◆ PROBLEM DETAILS: Repeat the data exactly, every last line of it.

##### SUPPLIED DATA #####

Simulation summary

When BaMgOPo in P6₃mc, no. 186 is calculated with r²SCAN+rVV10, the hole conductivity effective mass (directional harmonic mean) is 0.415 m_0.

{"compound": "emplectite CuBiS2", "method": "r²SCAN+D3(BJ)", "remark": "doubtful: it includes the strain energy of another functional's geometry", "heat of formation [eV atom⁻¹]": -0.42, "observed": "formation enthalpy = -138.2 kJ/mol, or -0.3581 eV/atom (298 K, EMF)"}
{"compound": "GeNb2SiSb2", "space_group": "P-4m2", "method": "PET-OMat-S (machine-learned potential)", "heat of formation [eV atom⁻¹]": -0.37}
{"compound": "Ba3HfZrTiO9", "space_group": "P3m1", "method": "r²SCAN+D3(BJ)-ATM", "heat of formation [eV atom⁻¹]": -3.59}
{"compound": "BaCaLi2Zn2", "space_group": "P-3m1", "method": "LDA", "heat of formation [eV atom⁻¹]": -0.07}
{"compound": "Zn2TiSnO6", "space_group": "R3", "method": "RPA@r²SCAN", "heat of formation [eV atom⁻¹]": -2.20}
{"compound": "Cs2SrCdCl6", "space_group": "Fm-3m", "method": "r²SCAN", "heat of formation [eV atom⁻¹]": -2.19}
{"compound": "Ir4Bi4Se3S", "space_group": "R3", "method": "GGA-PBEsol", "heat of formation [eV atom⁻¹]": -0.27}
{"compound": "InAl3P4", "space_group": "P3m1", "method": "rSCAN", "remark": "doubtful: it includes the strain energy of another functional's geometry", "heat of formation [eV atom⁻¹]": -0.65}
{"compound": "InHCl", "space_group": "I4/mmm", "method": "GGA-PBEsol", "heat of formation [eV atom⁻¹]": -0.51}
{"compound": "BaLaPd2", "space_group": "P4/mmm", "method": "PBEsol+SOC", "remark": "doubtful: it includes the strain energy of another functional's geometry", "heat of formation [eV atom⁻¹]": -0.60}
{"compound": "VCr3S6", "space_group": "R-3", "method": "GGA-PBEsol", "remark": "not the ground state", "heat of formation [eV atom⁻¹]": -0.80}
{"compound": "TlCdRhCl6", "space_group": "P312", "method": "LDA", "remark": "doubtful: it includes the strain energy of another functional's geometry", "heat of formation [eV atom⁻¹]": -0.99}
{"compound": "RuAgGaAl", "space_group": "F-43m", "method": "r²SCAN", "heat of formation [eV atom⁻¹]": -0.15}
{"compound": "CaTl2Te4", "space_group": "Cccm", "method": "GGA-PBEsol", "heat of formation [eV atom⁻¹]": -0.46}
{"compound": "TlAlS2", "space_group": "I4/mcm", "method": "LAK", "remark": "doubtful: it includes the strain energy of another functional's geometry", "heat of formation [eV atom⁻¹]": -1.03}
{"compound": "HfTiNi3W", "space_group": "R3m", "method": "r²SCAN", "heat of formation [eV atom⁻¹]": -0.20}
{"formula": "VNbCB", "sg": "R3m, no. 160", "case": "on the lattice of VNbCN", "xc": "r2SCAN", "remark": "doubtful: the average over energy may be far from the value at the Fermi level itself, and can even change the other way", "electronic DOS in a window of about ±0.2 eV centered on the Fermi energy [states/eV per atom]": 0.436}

#####

◆ ANSWER SECTION:
Simulation summary

When BaMgOPo in P6₃mc, no. 186 is calculated with r²SCAN+rVV10, the hole conductivity effective mass (directional harmonic mean) is 0.415 m_0.

{"compound": "emplectite CuBiS2", "method": "r²SCAN+D3(BJ)", "remark": "doubtful: it includes the strain energy of another functional's geometry", "heat of formation [eV atom⁻¹]": -0.42, "observed": "formation enthalpy = -138.2 kJ/mol, or -0.3581 eV/atom (298 K, EMF)"}
{"compound": "GeNb2SiSb2", "space_group": "P-4m2", "method": "PET-OMat-S (machine-learned potential)", "heat of formation [eV atom⁻¹]": -0.37}
{"compound": "Ba3HfZrTiO9", "space_group": "P3m1", "method": "r²SCAN+D3(BJ)-ATM", "heat of formation [eV atom⁻¹]": -3.59}
{"compound": "BaCaLi2Zn2", "space_group": "P-3m1", "method": "LDA", "heat of formation [eV atom⁻¹]": -0.07}
{"compound": "Zn2TiSnO6", "space_group": "R3", "method": "RPA@r²SCAN", "heat of formation [eV atom⁻¹]": -2.20}
{"compound": "Cs2SrCdCl6", "space_group": "Fm-3m", "method": "r²SCAN", "heat of formation [eV atom⁻¹]": -2.19}
{"compound": "Ir4Bi4Se3S", "space_group": "R3", "method": "GGA-PBEsol", "heat of formation [eV atom⁻¹]": -0.27}
{"compound": "InAl3P4", "space_group": "P3m1", "method": "rSCAN", "remark": "doubtful: it includes the strain energy of another functional's geometry", "heat of formation [eV atom⁻¹]": -0.65}
{"compound": "InHCl", "space_group": "I4/mmm", "method": "GGA-PBEsol", "heat of formation [eV atom⁻¹]": -0.51}
{"compound": "BaLaPd2", "space_group": "P4/mmm", "method": "PBEsol+SOC", "remark": "doubtful: it includes the strain energy of another functional's geometry", "heat of formation [eV atom⁻¹]": -0.60}
{"compound": "VCr3S6", "space_group": "R-3", "method": "GGA-PBEsol", "remark": "not the ground state", "heat of formation [eV atom⁻¹]": -0.80}
{"compound": "TlCdRhCl6", "space_group": "P312", "method": "LDA", "remark": "doubtful: it includes the strain energy of another functional's geometry", "heat of formation [eV atom⁻¹]": -0.99}
{"compound": "RuAgGaAl", "space_group": "F-43m", "method": "r²SCAN", "heat of formation [eV atom⁻¹]": -0.15}
{"compound": "CaTl2Te4", "space_group": "Cccm", "method": "GGA-PBEsol", "heat of formation [eV atom⁻¹]": -0.46}
{"compound": "TlAlS2", "space_group": "I4/mcm", "method": "LAK", "remark": "doubtful: it includes the strain energy of another functional's geometry", "heat of formation [eV atom⁻¹]": -1.03}
{"compound": "HfTiNi3W", "space_group": "R3m", "method": "r²SCAN", "heat of formation [eV atom⁻¹]": -0.20}
{"formula": "VNbCB", "sg": "R3m, no. 160", "case": "on the lattice of VNbCN", "xc": "r2SCAN", "remark": "doubtful: the average over energy may be far from the value at the Fermi level itself, and can even change the other way", "electronic DOS in a window of about ±0.2 eV centered on the Fermi energy [states/eV per atom]": 0.436}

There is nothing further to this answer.